30 greatest players to never win a Super Bowl
17. Alan Page, DT, Minnesota Vikings
There have been some great defensive lines in NFL history and seemingly all of them had a nickname attached to them. The Los Angeles Rams’ “Fearsome Foursome” and the Pittsburgh Steelers’ “Steel Curtain” are but a few of those front fours (or fives) that shut down opposing runners and terrorized quarterbacks.
Of course, there were also the famed “Purple People Eaters” for the Minnesota Vikings. There were defensive ends Jim Marshall and Carl Eller while the interior was manned by Doug Sutherland, Gary Larsen…and Alan Page. Both he and Eller are enshrined in the Pro Football Hall of Fame. But it’s the talented product from Notre Dame University that was the key cog that helped make life easier for Marshall, Eller and the players around him.

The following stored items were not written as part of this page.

Rb$_{6}$HgSe$_{4}$ (space group P6$_{3}$mc) by r²SCAN+rVV10 and r²SCAN -> elastic constant (C11) 36.2 GPa, elastic constant (C12) 16.7 GPa, elastic constant (C13) 15.0 GPa, elastic constant (C33) 20.0 GPa, elastic constant (C44) 9.4 GPa
SrGe$_{6}$N$_{8}$ (space group Imm2) by DFT (r2SCAN) -> elastic constant (C11) 204 GPa, elastic constant (C12) 79.3 GPa, elastic constant (C13) 39.9 GPa, elastic constant (C22) 228 GPa, elastic constant (C23) 64.3 GPa, elastic constant (C33) 280 GPa
VBO$_{4}$ (space group I-4) by DFT (r2SCAN) -> elastic constant (C11) 67.9 GPa, elastic constant (C12) -34.9 GPa, elastic constant (C13) 11.8 GPa, elastic constant (C33) 99.6 GPa, elastic constant (C44) 12.9 GPa, elastic constant (C66) 32.8 GPa
KGe$_{3}$TaO$_{9}$ (space group P-6c2) by DFT (r2SCAN) -> elastic constant (C11) 112 GPa, elastic constant (C12) 21.1 GPa, elastic constant (C13) 55.2 GPa, elastic constant (C33) 178 GPa, elastic constant (C44) 30.8 GPa
orthorhombic zinc germanium nitride (space group Pna2$_{1}$) by DFT (r2SCAN) -> elastic constant (C44) 93.8 GPa, elastic constant (C55) 84.4 GPa, elastic constant (C66) 107 GPa
YWN3 (space group Pmc21) by DFT (r2SCAN) -> elastic constant (C11) 343 GPa, elastic constant (C12) 182 GPa, elastic constant (C13) 130 GPa, elastic constant (C22) 270 GPa, elastic constant (C23) 71.4 GPa, elastic constant (C33) 202 GPa
MnTiVSe2S2 (space group Cm) by r²SCAN and PBEsol+U -> elastic constant (C46) -7.9 GPa
Zn$_{4}$B$_{6}$O$_{12}$Te (space group I-43m) by DFT (r2SCAN) -> elastic constant (C11) 288 GPa, elastic constant (C12) 141 GPa, elastic constant (C44) 98.8 GPa
ammonium beryllium phosphate (space group Pna2$_{1}$) by DFT (r2SCAN) -> elastic constant (C11) 93.8 GPa, elastic constant (C12) 53.1 GPa, elastic constant (C13) 55.1 GPa, elastic constant (C22) 119 GPa, elastic constant (C23) 27.6 GPa, elastic constant (C33) 133 GPa
SrCaMgSi$_{2}$O$_{7}$ (space group P2$_{1}$) by DFT (r2SCAN) -> elastic constant (C11) 149 GPa, elastic constant (C12) 51.5 GPa, elastic constant (C13) 58.2 GPa, elastic constant (C22) 156 GPa, elastic constant (C23) 77.8 GPa, elastic constant (C33) 166 GPa
Sr$_{2}$VO$_{3}$(PO$_{4}$) (space group Cm) by DFT (r2SCAN) -> elastic constant (C46) 26.1 GPa
CdGeAsP (space group Cc) by DFT (r2SCAN) -> elastic constant (C46) -0.3 GPa
CuAu-ordered CuAlSe2 (space group P-4m2) by r²SCAN+rVV10 and r²SCAN -> elastic constant (C11) 118 GPa, elastic constant (C12) 15.7 GPa, elastic constant (C13) 14.8 GPa, elastic constant (C33) 25.4 GPa, elastic constant (C44) 13.5 GPa, elastic constant (C66) 10.9 GPa
NH$_{4}$BAsO$_{4}$F (space group Cc) by r²SCAN+rVV10 and r²SCAN -> elastic constant (C11) 71.6 GPa, elastic constant (C12) 41.4 GPa, elastic constant (C13) 21.8 GPa, elastic constant (C22) 107 GPa, elastic constant (C23) 19.7 GPa, elastic constant (C33) 53.0 GPa
Ga$_{8}$O$_{5}$(BO$_{4}$)(BO$_{3}$)$_{3}$ (space group Cm) by DFT (r2SCAN) -> elastic constant (C44) 75.8 GPa, elastic constant (C55) 75.9 GPa, elastic constant (C66) 77.0 GPa, elastic constant (C15) 0.3 GPa, elastic constant (C25) 4.0 GPa, elastic constant (C35) -0.2 GPa
SrGe3S4 (space group Pm) by DFT (r2SCAN) -> elastic constant (C46) -0.3 GPa
La$_{3}$InO$_{6}$ (space group Cmc2$_{1}$) by DFT (r2SCAN) -> elastic constant (C11) 186 GPa, elastic constant (C12) 74.8 GPa, elastic constant (C13) 84.2 GPa, elastic constant (C22) 188 GPa, elastic constant (C23) 79.2 GPa, elastic constant (C33) 233 GPa
Ba$_{4}$Ga$_{6}$O$_{12}$S (space group I-43m) by DFT (r2SCAN) -> elastic constant (C11) 103 GPa, elastic constant (C12) 66.0 GPa, elastic constant (C44) 33.1 GPa
brownmillerite-type Sr$_{2}$MnGaO$_{5}$ by r²SCAN+U and HSE06 -> elastic constant (C44) 67.4 GPa, elastic constant (C55) 66.6 GPa, elastic constant (C66) 71.2 GPa
Ag$_{2}$CdSiSeS$_{3}$ (space group Cm) by DFT (r2SCAN) -> elastic constant (C44) 21.3 GPa, elastic constant (C55) 17.3 GPa, elastic constant (C66) 10.5 GPa, elastic constant (C15) 0.1 GPa, elastic constant (C25) 1.2 GPa, elastic constant (C35) 1.4 GPa
Na$_{2}$CoGeO$_{4}$ (space group Pc) by r²SCAN+U and HSE06 -> elastic constant (C44) 38.7 GPa, elastic constant (C55) 39.3 GPa, elastic constant (C66) 19.9 GPa, elastic constant (C15) 1.3 GPa, elastic constant (C25) 1.6 GPa, elastic constant (C35) -1.0 GPa
BaAg2SnSe4 (space group I222) by r²SCAN+rVV10 and r²SCAN -> elastic constant (C44) 13.4 GPa, elastic constant (C55) 15.1 GPa, elastic constant (C66) 19.5 GPa
MgS (space group R3m) by DFT (r2SCAN) -> elastic constant (C11) 92.0 GPa, elastic constant (C12) 48.9 GPa, elastic constant (C13) 40.5 GPa, elastic constant (C33) 96.0 GPa, elastic constant (C44) 18.9 GPa, elastic constant (C14) -5.1 GPa
LiSrB3S6 (space group Cc) by DFT (r2SCAN) -> elastic constant (C46) 4.0 GPa
kesterite CZGS by DFT (r2SCAN) -> elastic constant (C11) 114 GPa, elastic constant (C12) 66.5 GPa, elastic constant (C13) 68.3 GPa, elastic constant (C33) 115 GPa, elastic constant (C44) 51.4 GPa, elastic constant (C66) 52.2 GPa
W$_{6}$PCl$_{17}$ (space group C2) by r²SCAN+U+rVV10 and PBEsol+U -> elastic constant (C44) 7.0 GPa, elastic constant (C55) 11.8 GPa, elastic constant (C66) 10.4 GPa, elastic constant (C15) 3.2 GPa, elastic constant (C25) -1.5 GPa, elastic constant (C35) -4.3 GPa
bismuth zinc oxyborate (space group Pba2) by DFT (r2SCAN) -> elastic constant (C11) 174 GPa, elastic constant (C12) 66.0 GPa, elastic constant (C13) 72.8 GPa, elastic constant (C22) 134 GPa, elastic constant (C23) 88.6 GPa, elastic constant (C33) 180 GPa
AgInAl$_{4}$Te$_{8}$ (space group C2) by r²SCAN+rVV10 and r²SCAN -> elastic constant (C46) 0.2 GPa
Y6ZnSi2S14 (space group P3) by DFT (r2SCAN) -> elastic constant (C11) 123 GPa, elastic constant (C12) 45.3 GPa, elastic constant (C13) 58.5 GPa, elastic constant (C33) 78.6 GPa, elastic constant (C44) 44.1 GPa, elastic constant (C14) 2.9 GPa
Sc2HfVO6 (space group R3) by r²SCAN+U and HSE06 -> elastic constant (C11) 303 GPa, elastic constant (C12) 155 GPa, elastic constant (C13) 122 GPa, elastic constant (C33) 252 GPa, elastic constant (C44) 87.0 GPa, elastic constant (C14) 0.9 GPa
AgCuZnSiTe$_{4}$ (space group I-4) by r²SCAN+rVV10 and r²SCAN -> elastic constant (C11) 73.2 GPa, elastic constant (C12) 45.3 GPa, elastic constant (C13) 46.4 GPa, elastic constant (C33) 73.5 GPa, elastic constant (C44) 28.8 GPa, elastic constant (C66) 28.0 GPa
Se (space group C2221) by r²SCAN+rVV10 and r²SCAN -> elastic constant (C11) 40.1 GPa, elastic constant (C12) 2.8 GPa, elastic constant (C13) -0.3 GPa, elastic constant (C22) 18.8 GPa, elastic constant (C23) 17.9 GPa, elastic constant (C33) 25.8 GPa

You do understand that sacks did not become an official NFL statistic until 1982. That was the season following Page’s last year in the league. In 1967, the Vikings made him the 15th overall selection in the 1957 NFL Draft. He would spend more than a decade in the Twin Cities before the franchise cut him loose. He would spend him final three-plus seasons with the rival Chicago Bears.

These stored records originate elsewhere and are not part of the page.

Computed values

* marcasite-type CoTe₂(010) slab: r2SCAN vacuum work function 4.66 eV
* CaCdO2 [R-3m]: r2SCAN atomic volume 13.3 Å³/atom
* Cu₁₃Mg₃Co₇Pt₃O₂₆ [R3, no. 146], temperature: 300, grain: 50: Boltzmann equation in PET-MAD, on a structure that the potential relaxed and DFT didn't four-phonon scattering rate normalized to the total rate for heat-carrying phonons at 300 K (BTE with MLP force constants) 12.1 %, κ-weighted median phonon MFP (MLIP, BTE, 300 K) 324.0 nm, a-axis lattice thermal conductivity at 300 K (BTE, machine-learned potential) 19.93 W m⁻¹ K⁻¹, κ_lat along the b axis at 300 K from the phonon Boltzmann equation with a machine-learned potential 19.93 W m⁻¹ K⁻¹, lattice thermal conductivity κL in the c direction at 300 K from the phonon BTE with a machine learning interatomic potential 27.52 W m⁻¹ K⁻¹, direction-averaged κL for 50 nm grains at 300 K from the phonon BTE with an MLIP 5.43 W m⁻¹ K⁻¹
* Na₂Mg₂Zn₁₅ [R3̄m, no. 166]: r2SCAN net magnetic moment μ 0.00 μB/atom
* Mg₄CdS₅ [I4/m, no. 87]: first-order quasi-harmonic phonons in HSE06 (with r²SCAN's k-mesh correction) HSE06 volume at 300 K including vibrational effects 18.46 Å³/atom, proportion of the positive thermal expansion contribution cancelled by negative-Grüneisen phonons at 300 K in HSE06 0.00 %
* rock-salt YTe [Fm-3m]: r²SCAN+rVV10, for the best-conducting or the mean polarisation (remark: above a zero of ε1 at 2.34 eV that is too damped to count) lowest plasmon energy ħω_p (highest-conductivity or averaged polarization) 16.06 eV
* Li₃CuS₈ [R3̄, no. 148]: r2SCAN optical transmission window width above the lowest-energy plasmon 0.45 eV, photon-energy span of the hyperbolic band 0.00 eV, chroma C* 23, color coordinate L* 32, CIELAB red–green component 7, b* -22
* o-HfO₂ [Pca2₁, no. 29]: HSE06 atomic volume 11.1 Å³/atom [observed: HfO2 (P21/c): volume = 11.53 Å³/atom (diffraction)]
* CaV₂O₆ [P3̄, no. 147]: r2SCAN incompressibility 81 GPa [observed: CaV2O6 (C2/m): bulk modulus = 49.1 GPa (powder, high-pressure synchrotron X-ray diffraction)]
* TlAgGeTe₃(110) slab [P4/mcc, no. 124]: r2SCAN specific surface energy 0.19 J m-2
* CaAgBi [P6₃mc, no. 186]: r²SCAN+rVV10 atomic volume 26.1 Å³/atom
* Li₆Al₂Si [P3̄m1, no. 164]: PBEsol modulus of rigidity 33 GPa, tensile modulus 77 GPa
* Cs₃NiO₃ [Pbca, no. 61]: r²SCAN+U formation energy -1.24 eV atom⁻¹
* Cu₂SiTe₃(001) slab [Pnnm, no. 58]: r2SCAN specific surface energy 0.22 J m-2
* Ti₉Sn₄O₂₆ [I4₁/amd, no. 141]: B3LYP calculated minimum direct energy gap 4.06 eV, calculated band gap in the presence of spin-orbit coupling 3.85 eV, volumetric mass density 4.57 g/cc, energy relative to competing phases 47 meV/atom
* LaTh₃C₂N₂ [R3̄m, no. 166]: r2SCAN net magnetic moment μ 0.00 μB/atom
* LiAlGe3 [Pnma]: HSE06+D3 calculated Eg 0.00 eV
* CsSbCl3 [Pm-3m]: r²SCAN+rVV10 plasma frequency along the a axis 4.41 eV, ħω_p,b 4.41 eV, plasma frequency ωp along c 4.41 eV, highest Drude plasma frequency along any direction 4.41 eV
* orthorhombic perovskite NaSbO₃, temperature: 300, bands: hse06, carriers: electrons, doping: 19: AMSET (r²SCAN's bands fitted to HSE06's, with spin-orbit coupling) AMSET thermopower at n = 10¹⁹ cm⁻³ and T = 300 K -158 uV/K, maximum n-type power factor at 300 K (AMSET) 3.5 μW/(cm K²), peak n-type thermoelectric power factor S²σ at 300 K along the most favorable axis, from AMSET 3.8 μW/(cm K²), n-type power factor anisotropy at 300 K (AMSET, best-axis peak over worst-axis value at the same doping) 1.2, maximum figure of merit zT under electron doping at 300 K using an assumed lattice thermal conductivity 0.09
* LiCa₄Al₆Ge₆ [Im3̄m, no. 229]: r2SCAN atomic volume 20.1 Å³/atom
* Rb₆PtGe₂O₂S₆ [P2₁/c, no. 14]: the Bethe-Salpeter equation (on r²SCAN's bands) Bethe-Salpeter binding energy Eb of the first singlet exciton 1.458 eV, exciton singlet–triplet splitting 393.6 meV, oscillator strength f of the lowest-energy bright exciton, maximized over light polarization 0.4 per nm³, total oscillator strength density of the lowest-lying bright exciton 0.14 per nm³, energy of the first non-dark singlet exciton relative to the lowest singlet 1105 meV, energy offset ΔE of the lowest optically bright exciton from the lowest singlet state 1438 meV
* WRe₃ [P6₃/mmc, no. 194]: r2SCAN modulus of rigidity 100 GPa
* monoclinic WO₃ [P2₁/c, no. 14]: r2SCAN high-frequency dielectric constant 5.32, lowest zone-center optical phonon frequency 36 cm⁻¹, ω_max(Γ) with LO–TO splitting 1075 cm⁻¹, largest principal Born effective charge of W 10.29 e, largest principal refractive index 2.48 [observed: electronic permittivity = 5 (300 K)]
* CaMg₄O₅ [R3̄m, no. 166]: r2SCAN calculated Eg 4.83 eV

Page and the defense, complimented by quarterbacks such as Joe Kapp and mostly with Fran Tarkenton, reached the Super Bowl four times in an eight-year span from 1969-76. The Vikings not only came up short in each instances but the team was forced to play from behind in each game. In each of those instances, Minnesota failed to score a point in the first half. But those Super failures will never diminish the feats of Page, the first defensive player named NFL MVP in 1971.